Dragon Quest XI marks the main series’ first foray in the HD era in the United States as previous versions like Dragon Quest IX graced the Nintendo DS and the online-only Dragon Quest X was only available overseas. With JRPGs like Ni no Kuni and Persona 5 seeing recent success, we were interested in seeing whether Dragon Quest XI could maintain the series’ signature charm while making its foray onto current generation hardware, and by all accounts, it’s passing the bill.
Two demos of the game were available at Comic-Con. The first one looked to be the very beginning of the game as the hero can venture around his hometown before making his way to the nearby kingdom to begin his quest. It was pretty loud in the exhibit hall, so despite the fact that I had headphones on, I couldn’t hear much going on in-game.

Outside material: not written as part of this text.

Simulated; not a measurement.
{"formula": "Tl2PbHfS4", "space_group": "C2/c", "property": "lattice thermal conductivity", "of": {"temperature_K": 300}, "method": {"name": "the phonons' Boltzmann equation with three-phonon, four-phonon and isotope scattering, and wave-like tunnelling between branches, on forces from r²SCAN+rVV10", "program": "The DFT code, phono3py 4.13 and FourPhonon 1.3, with our own scripts for the force constants", "known_error": "In our test of r²SCAN near 300 K on 7 crystals with such strongly damped phonons, it was typically a factor of 1.4 from the measured value, and mostly too low."}, "notes": ["The conductivity is a mean over directions, for the perfect lattice as it is at 0 K, whether or not that survives to this temperature.", "The force constants were fitted to the forces in 86 randomly displaced supercells, with Born charges found by perturbation theory with r²SCAN.", "The strongest bonds set the cubic forces' share, which says little of a loosely held atom.", "The carriers' medians are weighted by the heat that each mode carries, and that of the free path needn't be the product of the other two. These medians follow whichever modes still carry the heat, so more scattering can raise them.", "Branches are counted from the lowest at each wavevector.", "The phonons' mesh has 378 wavevectors, and a listed mode's share of the heat is that of all its equivalent wavevectors together. The modes nearest Γ also stand for the longer waves that the mesh misses, so their shares, and those of the lowest frequencies, depend on the mesh. The four-phonon rates are sampled at random, so the lifetime and share of a mode that is scattered mostly that way can be far off.", "Tunnelling between branches is in the conductivity, and is left out of the shares of the heat and of the medians.", "Wavevectors q are in the reciprocal axes of the conventional cell.", "The vibrations are calculated without spin–orbit coupling, which can shift them with such heavy atoms.", "The remaining notes are on the crystal's structure and ground state.", "Without spin–orbit coupling, the gap in r²SCAN+rVV10 of a compound of Pb, Bi or Po can be far wider than the real one, as it is in PbTe and Bi₂Te₃.", "With spin–orbit coupling a gap in r²SCAN+rVV10 is usually too narrow, so it needn't be nearer the real one than the gap without."], "caution": "Some of these results are doubtful; see the notes after them.", "structure": {"cell": {"a": 15.463, "b": 8.229, "c": 6.722, "beta": 109.24}, "sites": [["Tl", "8f", 0.2491, 0.1257, 0.2307], ["Pb", "4e", 0, 0.8769, 0.25], ["Hf", "4e", 0, 0.3791, 0.25], ["S", "8f", 0.0958, 0.3976, 0.0029], ["S", "8f", 0.1068, 0.1639, 0.4635]], "relaxed_in": "r²SCAN+rVV10", "starting_structure": "a measured one from the Crystallography Open Database"}, "values": {"conductivity_W_per_m_K": 0.97, "conductivity_by_axis_W_per_m_K": {"a": 0.85, "b": 1.1, "c": 1.0}, "principal_conductivities_W_per_m_K": [0.83, 1.0, 1.1], "isotopically_pure_conductivity_W_per_m_K": 0.97, "conductivity_in_100_nm_grains_W_per_m_K": 0.79, "conductivity_by_axis_within_one_100_nm_grain_W_per_m_K": {"a": 0.67, "b": 0.9, "c": 0.82}, "frequency_below_which_heat_is_carried_in_100_nm_grains_cm-1": {"50%": 27, "90%": 136}, "percent_of_heat_by_the_lowest_three_branches_in_100_nm_grains": 65, "lattice_thermal_diffusivity_mm2_per_s": 0.62, "isochoric_heat_capacity_MJ_per_m3_K": 1.56, "heat_carriers": {"median_free_path_nm": 21, "median_speed_km_per_s": 1.4, "median_lifetime_ps": 14, "percent_of_heat_capacity_that_carries_half_the_heat": 0.72}, "frequency_below_which_heat_is_carried_cm-1": {"50%": 24, "90%": 90}, "percent_of_heat_by_frequency_cm-1": {"0 to 20": 35, "20 to 40": 39, "40 to 60": 7, "60 to 80": 6, "80 to 100": 4, "100 to 120": 1, "120 to 140": 0, "140 to 160": 1, "160 to 180": 2, "over 180": 5}, "percent_of_heat_by_branch": {"1": 29, "2": 23, "3": 21, "4": 1, "5": 0, "6": 0, "7 to 48": 26}, "modes_that_carry_the_most_heat": [{"branch": 3, "at": "q = (0, 0, 1/9)", "equivalent_wavevectors": 2, "frequency_cm-1": 18, "speed_km_per_s": 3.0, "lifetime_ps": 53, "percent_of_heat": 5.3}, {"branch": 3, "at": "q = (1/3, 0, 0)", "equivalent_wavevectors": 2, "frequency_cm-1": 23, "speed_km_per_s": 2.9, "lifetime_ps": 29, "percent_of_heat": 3.5}, {"branch": 3, "at": "q = (0, 1/7, 0)", "equivalent_wavevectors": 2, "frequency_cm-1": 19, "speed_km_per_s": 3.1, "lifetime_ps": 29, "percent_of_heat": 3.4}, {"branch": 2, "at": "q = (1/3, 0, −1/9)", "equivalent_wavevectors": 2, "frequency_cm-1": 14, "speed_km_per_s": 1.8, "lifetime_ps": 54, "percent_of_heat": 2.4}, {"branch": 3, "at": "q = (0, 1/7, 1/9)", "equivalent_wavevectors": 4, "frequency_cm-1": 27, "speed_km_per_s": 2.8, "lifetime_ps": 14, "percent_of_heat": 2.2}, {"branch": 2, "at": "q = (0, 1/7, 1/9)", "equivalent_wavevectors": 4, "frequency_cm-1": 15, "speed_km_per_s": 2.1, "lifetime_ps": 24, "percent_of_heat": 2.1}, {"branch": 1, "at": "q = (1/3, 1/7, −1/9)", "equivalent_wavevectors": 4, "frequency_cm-1": 17, "speed_km_per_s": 1.8, "lifetime_ps": 28, "percent_of_heat": 1.9}, {"branch": 1, "at": "q = (0, 1/7, 1/9)", "equivalent_wavevectors": 4, "frequency_cm-1": 11, "speed_km_per_s": 1.4, "lifetime_ps": 40, "percent_of_heat": 1.7}], "heat_capacity_weighted_anharmonic_linewidth_percent_of_frequency": 5.3, "cubic_forces_at_classical_thermal_displacements_percent_of_harmonic": 20, "four_phonon_percent_of_heat_carrying_phonons_scattering": 17, "tunnelling_percent_of_conductivity": 22}, "ground_state": {"method": "r²SCAN+rVV10", "program": "dft", "energy_above_hull_meV_per_atom": 0, "magnetic_order": "none"}, "notes_on_the_results": {"notes": ["The direction of the lowest principal value lies 2° from the normal to b and c.", "The conductivity would be 18% higher without four-phonon scattering, and unchanged in the relaxation-time approximation.", "Our own correction for the longest sound waves, which phono3py's mesh samples poorly, gives 12% of the conductivity.", "The grains' walls are taken to scatter every phonon. The conductivity in grains includes 0.21 W/(m K) of tunnelling, which was calculated again with the walls' scattering added to the modes' widths. The values by axis within one grain include tunnelling.", "Tunnelling isn't calculated again for the mean values without four-phonon scattering and with one isotope of each element, but is held at 0.21 W/(m K).", "By the fitted force constants, the lowest optical mode at Γ is 35 cm⁻¹, with 76% of its kinetic energy on Tl and 18% on Pb; and the lowest mode of the waves that double the cell, at q = (1, 0, 1/2), is 26 cm⁻¹, with 58% of its kinetic energy on Tl and 24% on Pb. Under 40 cm⁻¹ the fit can be off by tens of cm⁻¹, and can hide a weak instability. A mode can be low because its atoms are heavy, so these shares needn't show which atom is held most loosely.", "At 300 K its phonons are strongly damped. Heat then also shifts their frequencies, which is left out, and can change the value by a third or more.", "A separate calculation of its harmonic spectrum, by frozen waves, found no imaginary mode at its own wavevectors."]}, "run_times": {"this_property": ["Drawing of randomly displaced supercells: 2 s on 4 vCPUs (AMD EPYC).", "r²SCAN+rVV10 single point, 90 runs: from 6 s (48 atoms, 4 k-points) to 34 s (80 atoms, 9 k-points) on 16 vCPUs (AMD EPYC), summing to 28 min.", "r²SCAN DFPT permittivity and Born charges with their ground state (16 atoms, 48 k-points, further k-points of its own for the field's response): 59 s on 16 vCPUs (AMD EPYC).", "phono3py and FourPhonon, phonon Boltzmann transport with three-phonon scattering and randomly sampled four-phonon processes, after a fit of force constants to given forces (16 atoms, 378 three-phonon q-points): 4.2 min on 16 vCPUs (Intel Xeon).", "Together these used 8.8 vCPU-hours."]}}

The first demo was more about exploration and interaction with townsfolk, staples of classic RPGs, and all that felt about as natural as it gets. Then it was time to check out the world map, and it was fun running over slimes an other weak enemies with the horse. Bigger enemies forced us to go into battle, where we were met with Dragon Quest’s traditional turn-based battle system, which doesn’t leave us with much to say. It’s just your standard turn-based battle system. If there’s one thing to criticize though, it’s the fact that there are times where you don’t know when your turn is. There’s no menu indicating who’s next in line, and when one of your characters has to act, there’s no indicator aside from the fact that his or her avatar on the menu is slightly indented compared to the rest. That said, it’s easy to make mistakes like choosing to attack with a healer staff.
The second demo took place a little later in the game, when you have a guest character in the group who you have no control of when you’re battling. Aside from exploration, the battle system was put front in center here as you go against one of the game’s bosses. I put easy work into it and took it out, but there really isn’t much to say about it. It’s a standard boss.
Dragon Quest XI: Echoes of an Elusive Age is due out on the PlayStation 4 in September (with a Switch version supposedly along the way next year), and it’s something we’ll definitely be keeping our eye on. It’s just tough to tell whether this game will do much to push the envelope or set the standard for the genre, but we’re still very interested in seeing how it’ll all turn out.